**WORK REQUIRED**
For the records below, report how many lines include the word "PBEsol". Only the number should appear.

********************

Relaxed structures: Si2C

In Si2C, one Si atom in 20 (next to 4 C) was replaced by Ga, As or Bi. All runs used one cell of 30 atoms, in which the atoms and the lattice relaxed.

Si2C (I-4m2), relaxed in r2SCAN (our DFT code):
{"group": "I-4m2", "cell": {"a": 3.3, "c": 14.366}, "sites": [["C", "4e", 0, 0, 0.3209], ["Si", "2a", 0, 0, 0], ["Si", "2c", 0, 0.5, 0.25], ["Si", "4f", 0, 0.5, 0.6064]]}

Si2C (I-4m2), relaxed in PBEsol+SOC (our DFT code):
{"group": "I-4m2", "cell": {"a": 3.242, "c": 14.667}, "sites": [["C", "4e", 0, 0, 0.1792], ["Si", "2b", 0, 0, 0.5], ["Si", "2d", 0, 0.5, 0.75], ["Si", "4f", 0, 0.5, 0.1089]]}

Si2C (I-4m2), relaxed in r2SCAN+SOC (our DFT code):
{"group": "I-4m2", "cell": {"a": 3.301, "c": 14.36}, "sites": [["C", "4e", 0, 0, 0.3209], ["Si", "2a", 0, 0, 0], ["Si", "2c", 0, 0.5, 0.25], ["Si", "4f", 0, 0.5, 0.6064]]}

Si2C (I-4m2), relaxed in HSE06 (our DFT code):
{"group": "I-4m2", "cell": {"a": 3.304, "c": 14.281}, "sites": [["C", "4e", 0, 0, 0.1792], ["Si", "2b", 0, 0, 0.5], ["Si", "2d", 0, 0.5, 0.75], ["Si", "4f", 0, 0.5, 0.1065]]}

Ga substituting for Si (next to 4 C) in Si2C (I-4m2), 1 in 20, relaxed in r2SCAN (our DFT code):
{"group": "I-4", "cell": {"a": 7.348, "c": 14.579}, "sites": [["C", "4e", 0, 0, 0.1784], ["C", "8g", 0.1034, 0.3016, 0.6796], ["C", "8g", 0.1065, 0.2851, 0.3252], ["Ga", "2c", 0, 0.5, 0.25], ["Si", "2b", 0, 0, 0.5], ["Si", "4f", 0, 0.5, 0.6081], ["Si", "8g", 0.0966, 0.302, 0.0016], ["Si", "8g", 0.097, 0.8004, 0.7492], ["Si", "8g", 0.0993, 0.8016, 0.3926], ["Si", "8g", 0.1052, 0.8002, 0.1069]]}

Ga substituting for Si (next to 4 C) in Si2C (I-4m2), 1 in 20, relaxed in PBEsol (VASP):
{"group": "I-4", "cell": {"a": 7.259, "c": 14.789}, "sites": [["C", "4e", 0, 0, 0.1784], ["C", "8g", 0.1035, 0.3013, 0.6798], ["C", "8g", 0.106, 0.2858, 0.3251], ["Ga", "2c", 0, 0.5, 0.25], ["Si", "2b", 0, 0, 0.5], ["Si", "4f", 0, 0.5, 0.6104], ["Si", "8g", 0.0954, 0.3025, 0.0015], ["Si", "8g", 0.0969, 0.8007, 0.7493], ["Si", "8g", 0.1, 0.8015, 0.3911], ["Si", "8g", 0.1057, 0.8009, 0.1087]]}

Ga substituting for Si (next to 4 C) in Si2C (I-4m2), 1 in 20, relaxed in PBEsol+SOC (our DFT code):
{"group": "I-4", "cell": {"a": 7.258, "c": 14.776}, "sites": [["C", "4f", 0, 0.5, 0.0717], ["C", "8g", 0.1035, 0.8013, 0.9298], ["C", "8g", 0.1061, 0.7857, 0.5751], ["Ga", "2b", 0, 0, 0.5], ["Si", "2d", 0, 0.5, 0.75], ["Si", "4e", 0, 0, 0.1395], ["Si", "8g", 0.0952, 0.8027, 0.2515], ["Si", "8g", 0.0969, 0.3007, 0.9994], ["Si", "8g", 0.1, 0.3015, 0.6411], ["Si", "8g", 0.1059, 0.3009, 0.3586]]}

Ga substituting for Si (next to 4 C) in Si2C (I-4m2), 1 in 20, relaxed in r2SCAN+SOC (our DFT code):
{"group": "I-4", "cell": {"a": 7.345, "c": 14.586}, "sites": [["C", "4f", 0, 0.5, 0.0716], ["C", "8g", 0.1033, 0.8016, 0.9296], ["C", "8g", 0.1065, 0.7852, 0.5752], ["Ga", "2b", 0, 0, 0.5], ["Si", "2d", 0, 0.5, 0.75], ["Si", "4e", 0, 0, 0.1419], ["Si", "8g", 0.0967, 0.802, 0.2516], ["Si", "8g", 0.097, 0.3004, 0.9992], ["Si", "8g", 0.0993, 0.3017, 0.6426], ["Si", "8g", 0.1052, 0.3002, 0.357]]}

Ga substituting for Si (next to 4 C) in Si2C (I-4m2), 1 in 20, relaxed in HSE06 (our DFT code):
{"group": "I-4", "cell": {"a": 7.335, "c": 14.558}, "sites": [["C", "4e", 0, 0, 0.1784], ["C", "8g", 0.1035, 0.3017, 0.6797], ["C", "8g", 0.1066, 0.2847, 0.3252], ["Ga", "2c", 0, 0.5, 0.25], ["Si", "2b", 0, 0, 0.5], ["Si", "4f", 0, 0.5, 0.6084], ["Si", "8g", 0.0966, 0.3021, 0.0017], ["Si", "8g", 0.0967, 0.8005, 0.7492], ["Si", "8g", 0.0995, 0.8019, 0.3924], ["Si", "8g", 0.1053, 0.8003, 0.1071]]}

As substituting for Si (next to 4 C) in Si2C (I-4m2), 1 in 20, relaxed in r2SCAN (our DFT code):
{"group": "I-4", "cell": {"a": 7.419, "c": 14.382}, "sites": [["As", "2c", 0, 0.5, 0.25], ["C", "4e", 0, 0, 0.1783], ["C", "8g", 0.1006, 0.3005, 0.6788], ["C", "8g", 0.1025, 0.294, 0.3244], ["Si", "2b", 0, 0, 0.5], ["Si", "4f", 0, 0.5, 0.6066], ["Si", "8g", 0.0968, 0.7992, 0.7509], ["Si", "8g", 0.0994, 0.3017, 0], ["Si", "8g", 0.0997, 0.8024, 0.1045], ["Si", "8g", 0.103, 0.8019, 0.3949]]}

As substituting for Si (next to 4 C) in Si2C (I-4m2), 1 in 20, relaxed in PBEsol (VASP):
{"group": "I-4", "cell": {"a": 7.364, "c": 14.496}, "sites": [["As", "2c", 0, 0.5, 0.25], ["C", "4e", 0, 0, 0.1786], ["C", "8g", 0.1007, 0.3005, 0.6792], ["C", "8g", 0.1027, 0.2937, 0.3242], ["Si", "2b", 0, 0, 0.5], ["Si", "4f", 0, 0.5, 0.6081], ["Si", "8g", 0.0969, 0.7994, 0.7508], ["Si", "8g", 0.0992, 0.302, 0], ["Si", "8g", 0.0999, 0.8025, 0.1058], ["Si", "8g", 0.1029, 0.8019, 0.3936]]}

As substituting for Si (next to 4 C) in Si2C (I-4m2), 1 in 20, relaxed in PBEsol+SOC (our DFT code):
{"group": "I-4", "cell": {"a": 7.361, "c": 14.482}, "sites": [["As", "2c", 0, 0.5, 0.25], ["C", "4e", 0, 0, 0.1786], ["C", "8g", 0.1005, 0.3004, 0.6792], ["C", "8g", 0.1024, 0.2944, 0.324], ["Si", "2b", 0, 0, 0.5], ["Si", "4f", 0, 0.5, 0.6081], ["Si", "8g", 0.0971, 0.7994, 0.7508], ["Si", "8g", 0.0993, 0.3019, 0.9999], ["Si", "8g", 0.0998, 0.8025, 0.1058], ["Si", "8g", 0.1029, 0.8019, 0.3937]]}

As substituting for Si (next to 4 C) in Si2C (I-4m2), 1 in 20, relaxed in r2SCAN+SOC (our DFT code):
{"group": "I-4", "cell": {"a": 7.422, "c": 14.376}, "sites": [["As", "2c", 0, 0.5, 0.25], ["C", "4e", 0, 0, 0.1784], ["C", "8g", 0.1006, 0.3005, 0.6788], ["C", "8g", 0.1024, 0.2941, 0.3244], ["Si", "2b", 0, 0, 0.5], ["Si", "4f", 0, 0.5, 0.6065], ["Si", "8g", 0.0969, 0.7991, 0.7509], ["Si", "8g", 0.0994, 0.3015, 0], ["Si", "8g", 0.0997, 0.8024, 0.1045], ["Si", "8g", 0.103, 0.8019, 0.395]]}

As substituting for Si (next to 4 C) in Si2C (I-4m2), 1 in 20, relaxed in HSE06 (our DFT code):
{"group": "I-4", "cell": {"a": 7.401, "c": 14.355}, "sites": [["As", "2c", 0, 0.5, 0.25], ["C", "4e", 0, 0, 0.1784], ["C", "8g", 0.1004, 0.3004, 0.6788], ["C", "8g", 0.1018, 0.2954, 0.324], ["Si", "2b", 0, 0, 0.5], ["Si", "4f", 0, 0.5, 0.6069], ["Si", "8g", 0.0972, 0.7992, 0.7509], ["Si", "8g", 0.0995, 0.8024, 0.1049], ["Si", "8g", 0.0995, 0.3015, 0.9999], ["Si", "8g", 0.1029, 0.8018, 0.3946]]}

Bi substituting for Si (next to 4 C) in Si2C (I-4m2), 1 in 20, relaxed in r2SCAN (our DFT code):
{"group": "I-4", "cell": {"a": 7.517, "c": 14.512}, "sites": [["Bi", "2c", 0, 0.5, 0.25], ["C", "4e", 0, 0, 0.1777], ["C", "8g", 0.1082, 0.3048, 0.6803], ["C", "8g", 0.1174, 0.2582, 0.335], ["Si", "2b", 0, 0, 0.5], ["Si", "4f", 0, 0.5, 0.6076], ["Si", "8g", 0.0873, 0.7986, 0.7492], ["Si", "8g", 0.0932, 0.3068, 0.004], ["Si", "8g", 0.1041, 0.8075, 0.3958], ["Si", "8g", 0.1108, 0.8049, 0.1021]]}

Bi substituting for Si (next to 4 C) in Si2C (I-4m2), 1 in 20, relaxed in PBEsol (VASP):
{"group": "I-4", "cell": {"a": 7.408, "c": 14.783}, "sites": [["Bi", "2c", 0, 0.5, 0.25], ["C", "4e", 0, 0, 0.1771], ["C", "8g", 0.1111, 0.3055, 0.6811], ["C", "8g", 0.1199, 0.2502, 0.337], ["Si", "2b", 0, 0, 0.5], ["Si", "4f", 0, 0.5, 0.6117], ["Si", "8g", 0.0857, 0.8001, 0.7489], ["Si", "8g", 0.0892, 0.3097, 0.0047], ["Si", "8g", 0.1042, 0.8084, 0.3935], ["Si", "8g", 0.1157, 0.8055, 0.1046]]}

Bi substituting for Si (next to 4 C) in Si2C (I-4m2), 1 in 20, relaxed in PBEsol+SOC (our DFT code):
{"group": "I-4", "cell": {"a": 7.402, "c": 14.786}, "sites": [["Bi", "2c", 0, 0.5, 0.25], ["C", "4e", 0, 0, 0.1771], ["C", "8g", 0.1113, 0.3055, 0.6811], ["C", "8g", 0.1203, 0.2491, 0.3375], ["Si", "2b", 0, 0, 0.5], ["Si", "4f", 0, 0.5, 0.6118], ["Si", "8g", 0.0856, 0.8002, 0.7489], ["Si", "8g", 0.0892, 0.3097, 0.0048], ["Si", "8g", 0.1043, 0.8085, 0.3935], ["Si", "8g", 0.1158, 0.8055, 0.1047]]}

Bi substituting for Si (next to 4 C) in Si2C (I-4m2), 1 in 20, relaxed in r2SCAN+SOC (our DFT code):
{"group": "I-4", "cell": {"a": 7.525, "c": 14.489}, "sites": [["Bi", "2c", 0, 0.5, 0.25], ["C", "4e", 0, 0, 0.1777], ["C", "8g", 0.1079, 0.3046, 0.6802], ["C", "8g", 0.1171, 0.259, 0.3349], ["Si", "2b", 0, 0, 0.5], ["Si", "4f", 0, 0.5, 0.6074], ["Si", "8g", 0.0874, 0.7985, 0.7494], ["Si", "8g", 0.0935, 0.3067, 0.0038], ["Si", "8g", 0.1043, 0.8074, 0.396], ["Si", "8g", 0.1103, 0.805, 0.1019]]}

Bi substituting for Si (next to 4 C) in Si2C (I-4m2), 1 in 20, relaxed in HSE06 (our DFT code):
{"group": "I-4", "cell": {"a": 7.51, "c": 14.456}, "sites": [["Bi", "2c", 0, 0.5, 0.25], ["C", "4e", 0, 0, 0.1777], ["C", "8g", 0.1078, 0.3046, 0.6803], ["C", "8g", 0.1163, 0.2605, 0.3343], ["Si", "2b", 0, 0, 0.5], ["Si", "4f", 0, 0.5, 0.6077], ["Si", "8g", 0.0876, 0.7986, 0.7494], ["Si", "8g", 0.0937, 0.3067, 0.0037], ["Si", "8g", 0.1046, 0.8075, 0.3958], ["Si", "8g", 0.1099, 0.8051, 0.1021]]}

********************

**SOLUTION BELOW**
7